- Aim of the exercise: What is needed is the complete listing, repeated exactly.

- Collected data:
━━━━━━━━

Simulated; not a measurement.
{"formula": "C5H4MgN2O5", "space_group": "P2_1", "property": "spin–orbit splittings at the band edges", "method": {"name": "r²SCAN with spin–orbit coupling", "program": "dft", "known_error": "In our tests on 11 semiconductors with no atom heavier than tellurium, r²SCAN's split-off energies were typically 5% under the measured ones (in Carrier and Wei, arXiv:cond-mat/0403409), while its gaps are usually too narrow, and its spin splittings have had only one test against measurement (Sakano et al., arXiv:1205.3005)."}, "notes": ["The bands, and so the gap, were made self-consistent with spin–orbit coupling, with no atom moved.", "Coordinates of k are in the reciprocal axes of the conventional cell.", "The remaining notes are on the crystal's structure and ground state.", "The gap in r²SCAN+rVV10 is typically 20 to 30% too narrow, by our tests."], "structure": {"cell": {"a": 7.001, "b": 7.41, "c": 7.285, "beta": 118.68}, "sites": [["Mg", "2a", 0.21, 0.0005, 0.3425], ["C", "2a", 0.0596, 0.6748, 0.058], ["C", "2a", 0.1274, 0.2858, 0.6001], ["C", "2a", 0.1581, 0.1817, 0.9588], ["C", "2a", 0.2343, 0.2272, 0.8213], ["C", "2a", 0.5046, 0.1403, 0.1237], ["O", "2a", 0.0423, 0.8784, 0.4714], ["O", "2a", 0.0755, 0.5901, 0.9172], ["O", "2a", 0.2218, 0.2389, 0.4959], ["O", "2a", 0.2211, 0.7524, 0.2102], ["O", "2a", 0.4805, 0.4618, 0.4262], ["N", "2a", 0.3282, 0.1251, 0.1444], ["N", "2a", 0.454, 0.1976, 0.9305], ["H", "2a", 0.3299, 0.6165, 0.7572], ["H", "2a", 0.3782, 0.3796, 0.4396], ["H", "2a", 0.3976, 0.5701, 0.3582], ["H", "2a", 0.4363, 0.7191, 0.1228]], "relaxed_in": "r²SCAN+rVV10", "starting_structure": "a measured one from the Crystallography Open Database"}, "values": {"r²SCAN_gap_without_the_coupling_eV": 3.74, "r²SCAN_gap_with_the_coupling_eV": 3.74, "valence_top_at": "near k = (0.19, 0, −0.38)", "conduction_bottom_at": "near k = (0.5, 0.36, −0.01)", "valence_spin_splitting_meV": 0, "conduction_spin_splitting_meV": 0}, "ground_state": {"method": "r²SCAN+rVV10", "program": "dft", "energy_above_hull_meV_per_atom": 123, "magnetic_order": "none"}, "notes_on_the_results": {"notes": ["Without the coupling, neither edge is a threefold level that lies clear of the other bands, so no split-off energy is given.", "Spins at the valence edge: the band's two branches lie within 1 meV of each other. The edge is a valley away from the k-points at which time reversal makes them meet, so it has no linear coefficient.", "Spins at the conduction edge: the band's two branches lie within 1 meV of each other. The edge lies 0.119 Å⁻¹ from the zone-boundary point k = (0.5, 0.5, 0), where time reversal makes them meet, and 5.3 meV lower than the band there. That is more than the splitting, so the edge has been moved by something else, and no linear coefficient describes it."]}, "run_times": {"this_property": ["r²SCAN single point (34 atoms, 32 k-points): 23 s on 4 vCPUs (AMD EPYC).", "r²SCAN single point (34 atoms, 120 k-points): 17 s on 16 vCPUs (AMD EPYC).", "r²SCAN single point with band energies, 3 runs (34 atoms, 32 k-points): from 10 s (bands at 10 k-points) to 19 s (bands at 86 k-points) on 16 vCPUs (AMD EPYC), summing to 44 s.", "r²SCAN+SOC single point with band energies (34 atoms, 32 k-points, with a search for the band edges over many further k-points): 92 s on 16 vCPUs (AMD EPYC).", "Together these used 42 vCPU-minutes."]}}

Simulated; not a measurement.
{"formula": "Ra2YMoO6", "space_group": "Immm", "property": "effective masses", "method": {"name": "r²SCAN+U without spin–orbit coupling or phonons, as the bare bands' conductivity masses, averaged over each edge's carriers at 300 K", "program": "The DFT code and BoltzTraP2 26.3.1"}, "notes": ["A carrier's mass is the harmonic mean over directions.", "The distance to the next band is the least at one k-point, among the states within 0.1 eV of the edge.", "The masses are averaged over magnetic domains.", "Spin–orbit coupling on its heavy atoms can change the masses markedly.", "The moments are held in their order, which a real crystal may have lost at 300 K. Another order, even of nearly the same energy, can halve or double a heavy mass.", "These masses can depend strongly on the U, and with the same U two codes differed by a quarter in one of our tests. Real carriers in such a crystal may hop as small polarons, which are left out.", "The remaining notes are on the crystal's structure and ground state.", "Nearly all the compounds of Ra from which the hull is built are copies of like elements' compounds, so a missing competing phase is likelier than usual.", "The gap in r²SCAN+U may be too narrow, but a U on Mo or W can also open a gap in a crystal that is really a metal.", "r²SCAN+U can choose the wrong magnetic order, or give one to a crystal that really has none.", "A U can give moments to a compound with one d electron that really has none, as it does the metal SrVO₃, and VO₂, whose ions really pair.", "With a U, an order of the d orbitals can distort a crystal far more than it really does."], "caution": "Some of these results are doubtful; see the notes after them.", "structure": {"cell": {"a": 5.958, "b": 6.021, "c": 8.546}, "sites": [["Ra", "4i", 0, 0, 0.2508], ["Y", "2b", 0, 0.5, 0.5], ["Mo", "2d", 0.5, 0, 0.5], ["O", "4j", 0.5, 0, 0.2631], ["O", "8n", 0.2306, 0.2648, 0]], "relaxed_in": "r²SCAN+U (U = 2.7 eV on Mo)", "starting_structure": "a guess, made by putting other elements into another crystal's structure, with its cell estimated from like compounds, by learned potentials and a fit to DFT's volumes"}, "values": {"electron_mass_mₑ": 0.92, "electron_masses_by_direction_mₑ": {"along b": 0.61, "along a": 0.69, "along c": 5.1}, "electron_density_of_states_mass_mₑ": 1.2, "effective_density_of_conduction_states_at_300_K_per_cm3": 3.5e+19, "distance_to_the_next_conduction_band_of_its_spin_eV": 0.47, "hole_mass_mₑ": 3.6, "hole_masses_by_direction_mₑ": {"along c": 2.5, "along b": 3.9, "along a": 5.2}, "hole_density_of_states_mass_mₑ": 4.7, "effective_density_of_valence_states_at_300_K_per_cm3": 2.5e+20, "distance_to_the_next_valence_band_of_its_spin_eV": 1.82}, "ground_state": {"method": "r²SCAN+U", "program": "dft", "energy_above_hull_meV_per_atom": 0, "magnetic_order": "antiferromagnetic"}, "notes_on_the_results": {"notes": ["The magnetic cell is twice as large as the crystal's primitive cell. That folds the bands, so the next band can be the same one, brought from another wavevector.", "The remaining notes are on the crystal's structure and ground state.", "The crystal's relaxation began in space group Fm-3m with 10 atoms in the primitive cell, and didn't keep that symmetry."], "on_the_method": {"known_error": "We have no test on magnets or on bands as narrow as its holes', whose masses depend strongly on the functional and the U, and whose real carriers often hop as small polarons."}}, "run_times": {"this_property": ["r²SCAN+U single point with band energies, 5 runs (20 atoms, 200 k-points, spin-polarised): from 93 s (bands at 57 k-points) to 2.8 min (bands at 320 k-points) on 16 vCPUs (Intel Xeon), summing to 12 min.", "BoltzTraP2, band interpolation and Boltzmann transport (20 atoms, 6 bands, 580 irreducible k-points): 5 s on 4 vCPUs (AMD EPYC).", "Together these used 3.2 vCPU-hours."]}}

━━━━━━━━

- Finished exercise:
Simulated; not a measurement.
{"formula": "C5H4MgN2O5", "space_group": "P2_1", "property": "spin–orbit splittings at the band edges", "method": {"name": "r²SCAN with spin–orbit coupling", "program": "dft", "known_error": "In our tests on 11 semiconductors with no atom heavier than tellurium, r²SCAN's split-off energies were typically 5% under the measured ones (in Carrier and Wei, arXiv:cond-mat/0403409), while its gaps are usually too narrow, and its spin splittings have had only one test against measurement (Sakano et al., arXiv:1205.3005)."}, "notes": ["The bands, and so the gap, were made self-consistent with spin–orbit coupling, with no atom moved.", "Coordinates of k are in the reciprocal axes of the conventional cell.", "The remaining notes are on the crystal's structure and ground state.", "The gap in r²SCAN+rVV10 is typically 20 to 30% too narrow, by our tests."], "structure": {"cell": {"a": 7.001, "b": 7.41, "c": 7.285, "beta": 118.68}, "sites": [["Mg", "2a", 0.21, 0.0005, 0.3425], ["C", "2a", 0.0596, 0.6748, 0.058], ["C", "2a", 0.1274, 0.2858, 0.6001], ["C", "2a", 0.1581, 0.1817, 0.9588], ["C", "2a", 0.2343, 0.2272, 0.8213], ["C", "2a", 0.5046, 0.1403, 0.1237], ["O", "2a", 0.0423, 0.8784, 0.4714], ["O", "2a", 0.0755, 0.5901, 0.9172], ["O", "2a", 0.2218, 0.2389, 0.4959], ["O", "2a", 0.2211, 0.7524, 0.2102], ["O", "2a", 0.4805, 0.4618, 0.4262], ["N", "2a", 0.3282, 0.1251, 0.1444], ["N", "2a", 0.454, 0.1976, 0.9305], ["H", "2a", 0.3299, 0.6165, 0.7572], ["H", "2a", 0.3782, 0.3796, 0.4396], ["H", "2a", 0.3976, 0.5701, 0.3582], ["H", "2a", 0.4363, 0.7191, 0.1228]], "relaxed_in": "r²SCAN+rVV10", "starting_structure": "a measured one from the Crystallography Open Database"}, "values": {"r²SCAN_gap_without_the_coupling_eV": 3.74, "r²SCAN_gap_with_the_coupling_eV": 3.74, "valence_top_at": "near k = (0.19, 0, −0.38)", "conduction_bottom_at": "near k = (0.5, 0.36, −0.01)", "valence_spin_splitting_meV": 0, "conduction_spin_splitting_meV": 0}, "ground_state": {"method": "r²SCAN+rVV10", "program": "dft", "energy_above_hull_meV_per_atom": 123, "magnetic_order": "none"}, "notes_on_the_results": {"notes": ["Without the coupling, neither edge is a threefold level that lies clear of the other bands, so no split-off energy is given.", "Spins at the valence edge: the band's two branches lie within 1 meV of each other. The edge is a valley away from the k-points at which time reversal makes them meet, so it has no linear coefficient.", "Spins at the conduction edge: the band's two branches lie within 1 meV of each other. The edge lies 0.119 Å⁻¹ from the zone-boundary point k = (0.5, 0.5, 0), where time reversal makes them meet, and 5.3 meV lower than the band there. That is more than the splitting, so the edge has been moved by something else, and no linear coefficient describes it."]}, "run_times": {"this_property": ["r²SCAN single point (34 atoms, 32 k-points): 23 s on 4 vCPUs (AMD EPYC).", "r²SCAN single point (34 atoms, 120 k-points): 17 s on 16 vCPUs (AMD EPYC).", "r²SCAN single point with band energies, 3 runs (34 atoms, 32 k-points): from 10 s (bands at 10 k-points) to 19 s (bands at 86 k-points) on 16 vCPUs (AMD EPYC), summing to 44 s.", "r²SCAN+SOC single point with band energies (34 atoms, 32 k-points, with a search for the band edges over many further k-points): 92 s on 16 vCPUs (AMD EPYC).", "Together these used 42 vCPU-minutes."]}}

Simulated; not a measurement.
{"formula": "Ra2YMoO6", "space_group": "Immm", "property": "effective masses", "method": {"name": "r²SCAN+U without spin–orbit coupling or phonons, as the bare bands' conductivity masses, averaged over each edge's carriers at 300 K", "program": "The DFT code and BoltzTraP2 26.3.1"}, "notes": ["A carrier's mass is the harmonic mean over directions.", "The distance to the next band is the least at one k-point, among the states within 0.1 eV of the edge.", "The masses are averaged over magnetic domains.", "Spin–orbit coupling on its heavy atoms can change the masses markedly.", "The moments are held in their order, which a real crystal may have lost at 300 K. Another order, even of nearly the same energy, can halve or double a heavy mass.", "These masses can depend strongly on the U, and with the same U two codes differed by a quarter in one of our tests. Real carriers in such a crystal may hop as small polarons, which are left out.", "The remaining notes are on the crystal's structure and ground state.", "Nearly all the compounds of Ra from which the hull is built are copies of like elements' compounds, so a missing competing phase is likelier than usual.", "The gap in r²SCAN+U may be too narrow, but a U on Mo or W can also open a gap in a crystal that is really a metal.", "r²SCAN+U can choose the wrong magnetic order, or give one to a crystal that really has none.", "A U can give moments to a compound with one d electron that really has none, as it does the metal SrVO₃, and VO₂, whose ions really pair.", "With a U, an order of the d orbitals can distort a crystal far more than it really does."], "caution": "Some of these results are doubtful; see the notes after them.", "structure": {"cell": {"a": 5.958, "b": 6.021, "c": 8.546}, "sites": [["Ra", "4i", 0, 0, 0.2508], ["Y", "2b", 0, 0.5, 0.5], ["Mo", "2d", 0.5, 0, 0.5], ["O", "4j", 0.5, 0, 0.2631], ["O", "8n", 0.2306, 0.2648, 0]], "relaxed_in": "r²SCAN+U (U = 2.7 eV on Mo)", "starting_structure": "a guess, made by putting other elements into another crystal's structure, with its cell estimated from like compounds, by learned potentials and a fit to DFT's volumes"}, "values": {"electron_mass_mₑ": 0.92, "electron_masses_by_direction_mₑ": {"along b": 0.61, "along a": 0.69, "along c": 5.1}, "electron_density_of_states_mass_mₑ": 1.2, "effective_density_of_conduction_states_at_300_K_per_cm3": 3.5e+19, "distance_to_the_next_conduction_band_of_its_spin_eV": 0.47, "hole_mass_mₑ": 3.6, "hole_masses_by_direction_mₑ": {"along c": 2.5, "along b": 3.9, "along a": 5.2}, "hole_density_of_states_mass_mₑ": 4.7, "effective_density_of_valence_states_at_300_K_per_cm3": 2.5e+20, "distance_to_the_next_valence_band_of_its_spin_eV": 1.82}, "ground_state": {"method": "r²SCAN+U", "program": "dft", "energy_above_hull_meV_per_atom": 0, "magnetic_order": "antiferromagnetic"}, "notes_on_the_results": {"notes": ["The magnetic cell is twice as large as the crystal's primitive cell. That folds the bands, so the next band can be the same one, brought from another wavevector.", "The remaining notes are on the crystal's structure and ground state.", "The crystal's relaxation began in space group Fm-3m with 10 atoms in the primitive cell, and didn't keep that symmetry."], "on_the_method": {"known_error": "We have no test on magnets or on bands as narrow as its holes', whose masses depend strongly on the functional and the U, and whose real carriers often hop as small polarons."}}, "run_times": {"this_property": ["r²SCAN+U single point with band energies, 5 runs (20 atoms, 200 k-points, spin-polarised): from 93 s (bands at 57 k-points) to 2.8 min (bands at 320 k-points) on 16 vCPUs (Intel Xeon), summing to 12 min.", "BoltzTraP2, band interpolation and Boltzmann transport (20 atoms, 6 bands, 580 irreducible k-points): 5 s on 4 vCPUs (AMD EPYC).", "Together these used 3.2 vCPU-hours."]}}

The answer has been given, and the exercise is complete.